In the interviews, myself and the interviewee co-produce knowledge and meanings of social worlds. Take the example of the conversation with Philip Alston quoted earlier. His surprise at the durability of the system is analytically useful, as it recasts international human rights into a space of struggle that involves various actors, interests, strategies and understandings. At the same time, it also raises certain important methodological questions, such as how intertwined biographies of human rights actors in the UN can help us theorise the transnational interconnectedness of institutional and professional worlds.
Crisis and Resilience
The system of Special Rapporteurs has significantly grown in size over the years since its establishment in 1979. Initially, their mandates focused broadly on civil and political rights such as the right to life, torture, and freedom of expression, especially in the 1980s and 1990s. From the mid-1990s onward, mandates with a focus on economic, social, and cultural rights were established, covering issues such as foreign debt, structural adjustment, and extreme poverty. In the early 2000s, mandates focusing on collective rights were added, such as a Special Rapporteur on Indigenous rights and one dedicated to the question of minorities. More recently, new mandates focus on a wide range of issues, such as on disabilities, or the discrimination of individuals on the basis of gender and sexuality.
Despite institutional issues affecting their work, such as major budgetary constraints, time delays in approving procedures, lack of administrative support, lack of a team of field monitors and limited resources for follow-up visits to states, to name a few, the system endures. This durability, I argue, is to be found beyond institutional dynamics at the UN: it is rooted in Special Rapporteurs’ identity as “plural professionals.” They practice several professions at the same time, allowing them to mobilise resources, expertise, and powerful networks with actors from civil society, supportive diplomats, or academics beyond the immediate, scarce institutional resources offered by the UN.
For example, the former Special Rapporteur on counter-terrorism and human rights Fionnuala Ní Aolain raised funds in her academic capacity, which enabled her frequent trips to the UN in New York where the relevant institutional counter-terrorism infrastructure for her mandate is located. This allowed her to blur institutional and geographical boundaries of the UN Security Council in New York and the UN Human Rights Council in Geneva.

^^^^

● **Exercise requirements**
According to the text on the Special Rapporteurs system, in what year was that system established?

^^^^

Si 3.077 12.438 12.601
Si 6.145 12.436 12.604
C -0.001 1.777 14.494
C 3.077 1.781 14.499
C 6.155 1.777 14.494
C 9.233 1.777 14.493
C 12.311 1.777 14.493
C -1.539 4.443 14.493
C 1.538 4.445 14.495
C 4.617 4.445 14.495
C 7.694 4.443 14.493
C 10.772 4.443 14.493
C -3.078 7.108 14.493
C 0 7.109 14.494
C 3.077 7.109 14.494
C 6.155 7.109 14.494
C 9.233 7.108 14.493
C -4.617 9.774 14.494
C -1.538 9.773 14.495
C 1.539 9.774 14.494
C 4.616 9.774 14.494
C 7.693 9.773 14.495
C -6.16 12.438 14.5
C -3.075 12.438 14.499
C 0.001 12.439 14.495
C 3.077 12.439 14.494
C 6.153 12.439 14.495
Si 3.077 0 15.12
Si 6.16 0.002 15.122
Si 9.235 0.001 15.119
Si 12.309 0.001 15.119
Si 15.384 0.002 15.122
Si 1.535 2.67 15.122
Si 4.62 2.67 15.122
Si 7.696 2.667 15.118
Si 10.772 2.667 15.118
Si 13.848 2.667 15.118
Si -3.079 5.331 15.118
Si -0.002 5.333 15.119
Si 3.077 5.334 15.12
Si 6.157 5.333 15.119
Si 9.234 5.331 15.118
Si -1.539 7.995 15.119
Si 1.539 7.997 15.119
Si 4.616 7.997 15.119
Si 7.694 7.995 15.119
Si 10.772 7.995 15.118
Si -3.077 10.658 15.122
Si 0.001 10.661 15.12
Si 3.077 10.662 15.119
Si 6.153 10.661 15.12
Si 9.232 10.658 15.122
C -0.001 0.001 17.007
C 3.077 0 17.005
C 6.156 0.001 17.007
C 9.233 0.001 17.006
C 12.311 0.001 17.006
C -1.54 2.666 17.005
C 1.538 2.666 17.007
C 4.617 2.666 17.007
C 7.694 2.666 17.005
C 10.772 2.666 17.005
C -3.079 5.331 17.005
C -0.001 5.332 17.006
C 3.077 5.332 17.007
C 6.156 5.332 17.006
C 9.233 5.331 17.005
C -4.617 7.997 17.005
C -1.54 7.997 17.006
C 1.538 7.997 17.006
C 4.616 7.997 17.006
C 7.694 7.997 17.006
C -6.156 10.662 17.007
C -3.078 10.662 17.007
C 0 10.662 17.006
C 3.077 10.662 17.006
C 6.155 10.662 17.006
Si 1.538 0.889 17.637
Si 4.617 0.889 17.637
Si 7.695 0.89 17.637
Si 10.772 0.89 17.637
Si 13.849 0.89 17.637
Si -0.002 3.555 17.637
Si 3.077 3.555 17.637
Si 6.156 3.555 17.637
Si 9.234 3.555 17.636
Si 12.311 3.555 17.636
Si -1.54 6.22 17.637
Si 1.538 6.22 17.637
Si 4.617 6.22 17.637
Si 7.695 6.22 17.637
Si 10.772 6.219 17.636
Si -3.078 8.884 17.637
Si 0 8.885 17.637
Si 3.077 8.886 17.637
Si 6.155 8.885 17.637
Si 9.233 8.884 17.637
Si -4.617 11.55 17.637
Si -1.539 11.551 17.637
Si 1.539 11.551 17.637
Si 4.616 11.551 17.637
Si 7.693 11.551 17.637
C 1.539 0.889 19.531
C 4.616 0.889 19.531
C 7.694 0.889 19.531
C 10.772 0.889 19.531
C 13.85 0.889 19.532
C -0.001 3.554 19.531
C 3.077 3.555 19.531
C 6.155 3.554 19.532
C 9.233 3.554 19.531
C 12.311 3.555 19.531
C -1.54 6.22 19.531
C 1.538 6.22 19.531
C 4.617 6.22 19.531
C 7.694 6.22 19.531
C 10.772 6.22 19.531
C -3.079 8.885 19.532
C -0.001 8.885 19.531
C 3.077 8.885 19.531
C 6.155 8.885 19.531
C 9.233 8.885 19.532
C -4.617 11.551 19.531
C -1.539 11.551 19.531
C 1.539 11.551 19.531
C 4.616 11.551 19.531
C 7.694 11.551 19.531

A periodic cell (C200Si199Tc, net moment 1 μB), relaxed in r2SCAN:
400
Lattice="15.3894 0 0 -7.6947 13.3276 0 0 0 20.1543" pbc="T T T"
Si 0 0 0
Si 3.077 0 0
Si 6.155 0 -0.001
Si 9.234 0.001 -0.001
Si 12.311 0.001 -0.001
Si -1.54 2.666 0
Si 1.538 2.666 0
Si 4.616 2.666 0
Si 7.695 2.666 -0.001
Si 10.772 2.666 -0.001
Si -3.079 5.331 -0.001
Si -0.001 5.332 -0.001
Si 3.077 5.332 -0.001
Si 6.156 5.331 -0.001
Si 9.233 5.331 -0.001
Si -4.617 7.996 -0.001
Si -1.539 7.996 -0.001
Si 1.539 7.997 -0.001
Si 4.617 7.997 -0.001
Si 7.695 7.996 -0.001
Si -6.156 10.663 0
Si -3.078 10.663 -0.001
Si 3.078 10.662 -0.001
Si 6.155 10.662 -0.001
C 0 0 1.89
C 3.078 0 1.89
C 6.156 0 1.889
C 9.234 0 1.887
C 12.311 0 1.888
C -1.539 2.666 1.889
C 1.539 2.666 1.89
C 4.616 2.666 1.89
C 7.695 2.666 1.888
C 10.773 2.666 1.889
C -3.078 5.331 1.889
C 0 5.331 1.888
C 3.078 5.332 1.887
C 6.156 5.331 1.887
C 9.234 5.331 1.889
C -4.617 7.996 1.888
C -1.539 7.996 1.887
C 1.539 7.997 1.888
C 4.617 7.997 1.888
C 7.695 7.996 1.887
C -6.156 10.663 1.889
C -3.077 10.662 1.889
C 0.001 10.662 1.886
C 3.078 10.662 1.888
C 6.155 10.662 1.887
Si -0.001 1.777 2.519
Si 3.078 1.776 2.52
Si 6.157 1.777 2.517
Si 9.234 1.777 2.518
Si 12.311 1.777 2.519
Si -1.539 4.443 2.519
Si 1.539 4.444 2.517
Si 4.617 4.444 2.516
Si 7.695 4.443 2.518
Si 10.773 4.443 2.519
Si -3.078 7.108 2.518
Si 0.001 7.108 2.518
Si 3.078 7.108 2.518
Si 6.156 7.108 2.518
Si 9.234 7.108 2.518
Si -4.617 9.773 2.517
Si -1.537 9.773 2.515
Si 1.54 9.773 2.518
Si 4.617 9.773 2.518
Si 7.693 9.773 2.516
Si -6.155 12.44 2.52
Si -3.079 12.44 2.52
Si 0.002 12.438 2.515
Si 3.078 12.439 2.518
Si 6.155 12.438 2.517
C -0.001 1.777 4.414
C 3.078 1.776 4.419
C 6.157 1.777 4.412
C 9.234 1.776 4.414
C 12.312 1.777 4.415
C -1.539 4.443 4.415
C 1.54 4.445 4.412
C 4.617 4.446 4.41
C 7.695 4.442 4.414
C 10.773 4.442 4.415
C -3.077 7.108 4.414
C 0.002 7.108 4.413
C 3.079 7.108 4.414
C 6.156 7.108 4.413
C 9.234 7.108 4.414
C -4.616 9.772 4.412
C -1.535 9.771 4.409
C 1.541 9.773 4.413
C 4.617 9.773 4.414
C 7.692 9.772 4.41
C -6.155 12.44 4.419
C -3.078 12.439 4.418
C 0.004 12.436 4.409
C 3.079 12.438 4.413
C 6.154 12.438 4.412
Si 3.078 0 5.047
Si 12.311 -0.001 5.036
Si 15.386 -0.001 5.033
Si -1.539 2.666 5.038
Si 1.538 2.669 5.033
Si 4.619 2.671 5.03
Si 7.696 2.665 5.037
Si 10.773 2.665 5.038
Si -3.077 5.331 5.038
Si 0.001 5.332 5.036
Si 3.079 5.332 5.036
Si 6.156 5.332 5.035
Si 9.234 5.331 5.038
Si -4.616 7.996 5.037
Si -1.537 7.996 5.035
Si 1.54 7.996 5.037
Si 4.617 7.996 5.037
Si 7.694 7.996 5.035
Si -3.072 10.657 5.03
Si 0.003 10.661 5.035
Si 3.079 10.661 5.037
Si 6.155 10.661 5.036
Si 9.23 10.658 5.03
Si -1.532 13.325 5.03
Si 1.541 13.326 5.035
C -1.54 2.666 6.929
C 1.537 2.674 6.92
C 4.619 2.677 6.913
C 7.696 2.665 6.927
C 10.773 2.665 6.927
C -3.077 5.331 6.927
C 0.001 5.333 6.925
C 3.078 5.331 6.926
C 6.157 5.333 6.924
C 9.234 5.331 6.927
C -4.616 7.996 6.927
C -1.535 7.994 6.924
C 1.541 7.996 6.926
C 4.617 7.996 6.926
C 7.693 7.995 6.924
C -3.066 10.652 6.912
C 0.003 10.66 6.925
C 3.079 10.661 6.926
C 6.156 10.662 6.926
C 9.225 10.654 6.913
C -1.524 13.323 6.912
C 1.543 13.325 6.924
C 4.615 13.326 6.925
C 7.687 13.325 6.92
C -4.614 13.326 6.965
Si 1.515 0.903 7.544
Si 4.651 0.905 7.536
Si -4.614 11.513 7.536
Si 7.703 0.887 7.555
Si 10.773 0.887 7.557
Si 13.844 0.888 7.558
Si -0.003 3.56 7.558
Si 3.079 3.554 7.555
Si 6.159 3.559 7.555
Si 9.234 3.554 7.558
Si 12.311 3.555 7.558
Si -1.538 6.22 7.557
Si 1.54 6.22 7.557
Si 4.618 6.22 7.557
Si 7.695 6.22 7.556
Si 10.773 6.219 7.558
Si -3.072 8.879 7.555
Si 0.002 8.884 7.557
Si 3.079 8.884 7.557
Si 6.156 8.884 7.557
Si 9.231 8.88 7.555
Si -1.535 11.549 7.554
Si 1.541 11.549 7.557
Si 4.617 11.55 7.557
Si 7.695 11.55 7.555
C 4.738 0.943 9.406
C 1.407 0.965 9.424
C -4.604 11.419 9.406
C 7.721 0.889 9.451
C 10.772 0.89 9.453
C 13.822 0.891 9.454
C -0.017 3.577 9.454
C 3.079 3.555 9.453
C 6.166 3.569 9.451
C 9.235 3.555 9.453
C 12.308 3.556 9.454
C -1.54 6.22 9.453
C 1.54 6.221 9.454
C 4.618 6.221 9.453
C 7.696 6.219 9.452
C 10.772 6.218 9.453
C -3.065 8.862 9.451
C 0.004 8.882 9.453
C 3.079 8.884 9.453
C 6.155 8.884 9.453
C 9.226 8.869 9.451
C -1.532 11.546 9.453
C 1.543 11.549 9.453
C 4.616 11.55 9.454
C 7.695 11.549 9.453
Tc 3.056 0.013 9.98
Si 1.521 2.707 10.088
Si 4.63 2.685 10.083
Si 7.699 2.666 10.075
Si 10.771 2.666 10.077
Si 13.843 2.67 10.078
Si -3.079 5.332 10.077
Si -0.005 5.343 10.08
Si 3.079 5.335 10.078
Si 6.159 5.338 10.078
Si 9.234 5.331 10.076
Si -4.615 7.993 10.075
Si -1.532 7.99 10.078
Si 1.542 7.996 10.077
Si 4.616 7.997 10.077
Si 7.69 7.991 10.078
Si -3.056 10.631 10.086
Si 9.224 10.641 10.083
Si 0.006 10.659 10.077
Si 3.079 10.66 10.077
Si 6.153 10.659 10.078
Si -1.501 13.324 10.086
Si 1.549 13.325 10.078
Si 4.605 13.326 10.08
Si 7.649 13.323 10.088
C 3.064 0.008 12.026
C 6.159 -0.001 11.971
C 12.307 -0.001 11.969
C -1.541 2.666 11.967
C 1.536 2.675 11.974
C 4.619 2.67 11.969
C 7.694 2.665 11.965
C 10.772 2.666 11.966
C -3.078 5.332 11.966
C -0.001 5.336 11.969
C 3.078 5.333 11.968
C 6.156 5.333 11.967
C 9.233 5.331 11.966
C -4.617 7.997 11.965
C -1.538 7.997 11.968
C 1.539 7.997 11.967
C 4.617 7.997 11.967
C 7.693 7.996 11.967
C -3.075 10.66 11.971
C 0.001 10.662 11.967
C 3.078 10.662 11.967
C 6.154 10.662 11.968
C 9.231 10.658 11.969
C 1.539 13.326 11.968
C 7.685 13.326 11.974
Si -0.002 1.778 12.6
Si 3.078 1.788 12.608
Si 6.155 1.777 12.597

^^^^

● **Answer to the exercise**
1979